So far there've been several questions regarding this, and they've all come down to the same answer: one table for the language-neutral data, 1-* to a table with the translations and an indexed language ID field.
This has several problems:
- Twice as much CRUD.
- Need for Ajax CRUD if you want a decently friendly web UI.
- More than twice the validation -- you need to ensure that the relationship is 1-* rather than 0-*.
- Collation differences between languages isn't accommodated.
- Queries require joins.
- If you want slugs in multiple languages, oh boy.
A lot of database people have worked on all sorts of theoretical and practical problems, but surprisingly few people work on this one.
I think what we need ultimately is:
- A field type that'll store multiple versions of strings
- Multiple indices for each such field, one for each language or variation, with the option to specify the correct collation mode
- A standard ORM object for this crazy thing
- UI elements
Overkill? Sure, maybe, but the whole problem is a real nightmare as it is. And it's not exactly an uncommon scenario.
We gotta try to convince server vendors to work on this.
Edit: By the way, this is my first time using the community wiki; hopefully I'm doing it right.

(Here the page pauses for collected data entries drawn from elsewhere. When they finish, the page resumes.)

Computed values

r2SCAN gives Sc4S (#166) (at 0.5 GPa) a D(E) averaged from about 0.2 eV below to about 0.2 eV above EF of 1.227 states/eV per atom.
Experimentally, KZnF3 (Pm-3m) has a thermal conductivity of 5.5 W/(m K) (295 K). r2SCAN predicts that cubic perovskite KZnF3 has a lowest zone-centre optic mode frequency (negative when imaginary) of 131.9 cm⁻¹, an average κL at 300 K of 3.287 W/(m·K) and a κl,avg (300 K, no isotope scattering) of 3.298 W/(m·K).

Computed values

Task: estimate the DFT (LDA) result for Mg$_{2}$ZnO$_{3}$ [P3m1, no. 156] (17% unlike-species pairs, P3m1 ordering).
Answer: crystal density 3.908 g/cm³, mean NN distance 1.952 Å, unit cell dimension a 3.239 Å and c-axis lattice parameter 15.16 Å

Q: What does DFT-PBEsol give for TlNdTe$_{2}$ [R$\bar{3}$m, no. 166]?
A: The crystal density is 7.280 g/cm³, the mean NN distance is 3.197 Å, the unit cell dimension a is 4.478 Å, the c-axis lattice parameter is 23.80 Å and the mean bond length between the Tl site and its 6 nearest neighbours is 3.394 Å.
Experimentally, it has a density of 6.9 g/cm³ (α-NaFeO2 type, X-ray density) and a = 4.56, c = 24.22 Å (α-NaFeO2 type).

Q: What does SevenNet-0 (machine-learned potential) give for ferroelectric LiNbO$_{3}$ (initial structure: R3c)?
A: The V/N is 11 Å³/atom.
In experiments on LiNbO3 (R3c), the volume is 10.62 Å³/atom (293 K, diffraction).

Task: estimate the DFT-HSE06 result for CdHgBr$_{4}$ [P$\bar{4}$m2, no. 115] (biaxially strained by +2% in the (001) plane).
Answer: calculated energy band gap 2.6 eV

Q: What does DFT-PBEsol give for La$_{2}$CrO$_{6}$ [I$\bar{4}$2m, no. 121] (cell parameters taken from La$_{2}$MoO$_{6}$) (remark: doubtful)?
A: The m$_{e}$* is 1.48 m_0.

Task: estimate the DFT-PBEsol result for ZnCd$_{5}$Se$_{5}$Te [Cm, no. 8].
Answer: mean bond length between the Zn site and its 4 nearest neighbours 2.478 Å

Q: What does DFT (LDA) give for LaYSc$_{2}$O$_{6}$ [R32, no. 155]?
A: The direction-averaged hole mass m$_{h}$ (harmonic mean) is 0.798 m_0.

Task: estimate the PET-OMat-S (machine-learned potential) result for TiNbRu$_{2}$ [P4/mmm, no. 123] (uniaxial strain ∥ [110]: -2.25%).
Answer: minimum optical phonon frequency ω$_{min}$ at the Γ point (imaginary modes negative) 128.6 cm-1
{"compound": "tetragonal ordered Ge2.5Si0.5N4", "space_group": "I-4", "system": "(001) plane strained biaxially by +1%", "method": "DFT-LDA", "computed band gap [eV]": 2.25}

{"compound": "2H-AlN", "system": "(11-20)-oriented surface, 9.4 Å film", "method": "HSE", "EA [eV]": 2.51, "observed": "AlN (P63mc): electron affinity 1.9 eV"}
formula  space group  case  theory  remark  result  observed
orthorhombic Ge3HfO8  Immm  -1.5% uniaxial strain along [010]  GLLB-SC  -  electron band mass 0.32 m0  -
TiV2Si2C5  R3m  -  MACE-MPA-0 (machine-learned potential)  without LO-TO splitting  ω_max(Γ) 713 cm⁻¹  -
trigonal Ti2VCu3  P3m1  at 8 GPa  DFT (LDA)  -  electronic DOS in a window of about ±0.2 eV centered on the Fermi energy 0.816 states/eV per atom  -
orthorhombic CoNiGeSi  Pmm2  +1.2% biaxial strain in the (010) plane  AM05  -  calculated VBM–CBM gap 0.0 eV  -
tetragonal ordered Hf0.25Zr0.5Ti0.25O2  I-42m  +3% uniaxial strain along [100], other dimensions held  DFT (r2SCAN)  doubtful  direction-averaged hole mass mh (harmonic mean) 1.763 m0  -
rhombohedral HfSn3S8  R-3m  -  MACE-MPA-0 (machine-learned potential)  -  E_form -0.7 eV atom⁻¹  -
zinc-blende GaAs  -  +3% biaxial strain in the (001) plane, other dimensions held  DFT (PBE)  -  calculated VBM–CBM gap 0.0 eV  unstrained GaAs (cubic, F-43m): band gap 1.42 eV (direct)
monoclinic ordered Sn1.5Ge0.5SiN4  Pm  -  DFT (PBE)  -  shortest Si–neighbor distance in the first coordination shell 1.742 angstrom; longest Si–neighbour distance in the first coordination sphere 1.844 angstrom  -
orthorhombic NiW  Pmm2  -1% biaxial strain in the (001) plane  DFT (PBEsol)  -  lattice parameter a 2.607 angstrom; unit-cell parameter b 3.659 angstrom; unit cell dimension c 8.164 angstrom; mass density 15.51 g cm⁻³; ⟨dNN⟩ 2.547 angstrom; shortest Ni–neighbor distance in the first coordination shell 2.504 angstrom  -
monoclinic GaAl6SbAs6  Cm  -  rSCAN  doubtful  electron band mass 0.32 m0  -
SiGe  Cm  +1.6% biaxial strain in the (001) plane  GFN1-xTB (tight binding)  -  average volume per atom 24 A^3/atom  -
1T-TiSe2  P-3m1  -  r²SCAN+rVV10  -  electronic DOS in a window of about ±0.2 eV centered on the Fermi energy 0.246 states/eV per atom  -
tetragonal NaSr2CBr  P4mm  +1.5% uniaxial strain along [100]  SCAN  -  electronic DOS in a window of about ±0.2 eV centered on the Fermi energy 0.211 states/eV per atom  -
alpha-quartz SiO2  P3221  -2% biaxial strain in the (0001) plane  DFT (LDA)  -  average volume per atom 11 A^3/atom  unstrained SiO2 (P3221): volume 12.57 Å³/atom (diffraction)
orthorhombic AgAu3C8  Amm2  -  SevenNet-l3i5 (machine-learned potential)  doubtful: it includes the strain energy of another functional's geometry  E_form 2.2 eV atom⁻¹  -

Edit 2: Something about my wording seems to have made people think that I'm attacking the very concept of DBMS. I'm not; I'm simply saying that built-in support for localization is a much-needed feature.
I probably shouldn't have mentioned performance; it's of course completely negligible most of the time. The focus of my concern is on the fact that this really stifles productivity.

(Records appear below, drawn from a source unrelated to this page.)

Computed values

r2SCAN+D3(BJ) gives CsAgSi2 in No. 131 (remark: doubtful) a one-third of the trace of the high-frequency dielectric tensor of 5.652 and a mean long-wavelength refractive index of 2.377.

[PBE] L21 YbAu2In: E_f = -0.63 eV/atom
[r²SCAN] LiAgVO4 (I212121): E_f = -1.80 eV/atom
[r2SCAN+U] Rb3NiF6 (I4/m): E_f = -2.60 eV/atom
[r²SCAN] T2-MgAl2C2 (P-3m1): E_f = -0.19 eV/atom
[r²SCAN] Lu3Ni2PdIn3 (No. 189): E_f = -0.61 eV/atom
[r2SCAN+rVV10] LiMg2InS4 (No. 31): E_f = -1.39 eV/atom
[r²SCAN] Ni3Sn (Fm-3m): E_f = -0.08 eV/atom; vs experiment: Ni3Sn (P63/mmc): formation enthalpy -93.8 kJ/mol
[r²SCAN] UMoB4 (No. 65): E_f = -0.58 eV/atom
[r²SCAN] CsNpO4 (No. 123): E_f = -2.61 eV/atom
[r²SCAN] La2Au2Sn (No. 127): E_f = -0.93 eV/atom
[r2SCAN+rVV10] SmSbTe (No. 129): E_f = -1.39 eV/atom
[r²SCAN] CsAgCl2 (Cmme): E_f = -1.42 eV/atom
[r²SCAN] Li2UF7 (No. 160): E_f = -3.48 eV/atom
[HSE06] Li4CuNCl2 (No. 71): E_f = -1.12 eV/atom
[r²SCAN] Ti3Ru3Ge2Si (No. 189): E_f = -0.79 eV/atom
[r²SCAN] Ca2ZrTeO6 (No. 4): E_f = -2.74 eV/atom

DFT results

At the Boltzmann transport at a constant relaxation time (r2SCAN's bands fitted to HSE06's, without spin-orbit coupling) level, pyrite-type OsTe2 (temperature: 600, bands: hse06) shows a Seebeck coefficient α (no doping, 600 K) of -273 μV/K.

According to a constant relaxation time in r2SCAN with spin-orbit coupling, AuSbTe (space group C2/c, no. 15) (temperature: 600) has a Seebeck coefficient α (no doping, 600 K) of -47 μV/K.

At the Boltzmann transport at a constant relaxation time (r2SCAN's bands fitted to HSE06's, with spin-orbit coupling) level, WSi2 (space group C222) (temperature: 600, bands: hse06) shows a Seebeck coefficient α (no doping, 600 K) of -60 μV/K.

At the Boltzmann transport at a constant relaxation time (r2SCAN's bands fitted to HSE06's, with spin-orbit coupling) level, rock-salt LaN (space group Fm-3m) (temperature: 600, bands: hse06) shows a Seebeck coefficient α (no doping, 600 K) of -257 μV/K.

According to a constant relaxation time in r2SCAN with spin-orbit coupling, Tl2CuZnScTe4 (space group R3m) (temperature: 600) has a Seebeck coefficient α (no doping, 600 K) of 72 μV/K.

At the a constant relaxation time in r2SCAN with spin-orbit coupling level, HfSTe (space group P2/m, no. 10) (temperature: 600) shows a Seebeck coefficient α (no doping, 600 K) of -2 μV/K.

At the Boltzmann transport at a constant relaxation time (r2SCAN's bands fitted to HSE06's, with spin-orbit coupling) level, CsCuHfTe3 (space group P2_1/m, no. 11) (temperature: 600, bands: hse06) shows a Seebeck coefficient α (no doping, 600 K) of 45 μV/K.

According to a constant relaxation time in r2SCAN with spin-orbit coupling, CoGeTe (space group Pbca, no. 61) (temperature: 600) has a Seebeck coefficient α (no doping, 600 K) of -3 μV/K.

According to Boltzmann transport at a constant relaxation time (r2SCAN's bands fitted to HSE06's, with spin-orbit coupling), WC-type AsTa has a Seebeck coefficient α (no doping, 600 K) of 12 μV/K, an n-type conductivity mass at 600 K and a doping level of 10²⁰ cm⁻³ of 1.01 m₀, a Seebeck coefficient at 600 K and an electron concentration of 10²⁰ cm⁻³ in the constant relaxation time approximation of 6 μV/K, an inertial (conductivity) effective mass at 600 K with 10²⁰ holes/cm³ of 0.24 m₀, a Seebeck coefficient at 600 K and a hole concentration of 10²⁰ cm⁻³ in the constant relaxation time approximation of 19 μV/K and an n-type N_v*K* at 600 K and a carrier density of 10²⁰ cm⁻³ of 3.0.

According to Boltzmann transport at a constant relaxation time (r2SCAN's bands fitted to HSE06's, with spin-orbit coupling), Sb2Se3 (space group P-3m1, no. 164) (temperature: 600, bands: hse06) has a Seebeck coefficient α (no doping, 600 K) of -92 μV/K.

I'll provide an example. Suppose I have a very trivial table for a decidedly trivial store:
Products (id, price, description, name, slug)
In EF/MVC, I'd throw this in the ORM designer, maybe encapsulate it in a repository, build a Products controller, and have actions for Index, Details, Create, Update, Edit and Delete. To identify a product in any of the items, I'd simply do a WHERE(slug = @slug). I'd make a view model for the create/edit actions, design the form control, and wire it up straight to the repository. Done and done. To access the details for a product, the user would go to /products/details/product-slug
.
But then since the rest of the website is bilingual, I decide to change the products table accordingly.
Products (id, price)
ProductsText (productId, language, description, name, slug)
Hey, that's not so bad. Yeah, not yet. Then you write your relationships and your constraints, and then you write you write out all your properties in the view-model, and then you make a complete CRUD controller for the ProductsText data or use jQuery/Ajax to add create/update/edit buttons on your Products controller, and then you add validation logic to make sure the user enters at least the primary language, and then when you want to read data for the end-user pages you write another query to take join ProductsText.slug and ProductsText.language with Products... I probably missed something, but you get the idea.
The complexity of the program just explodes with boilerplate code once you have localization involved.
Of course, I don't expect the problem to be solved completely, and it's obviously just as much a UI problem as it is a database problem. But there's just so much that could be done to make all this easier. A "multistring" field type might be a really good start.
Edit 3: Anyone ever hear of SQL Server Modeling Services? It has some localization tools in it that could be a step in the right direction. Still CTP though.
-- Simulate the French locale with the SET LANGUAGE statement.
SET LANGUAGE French
select Id, CountryName,
[System.Globalization].[SessionsString](CountryName, 1) as CountryNameString
from [Location].[CountriesTable]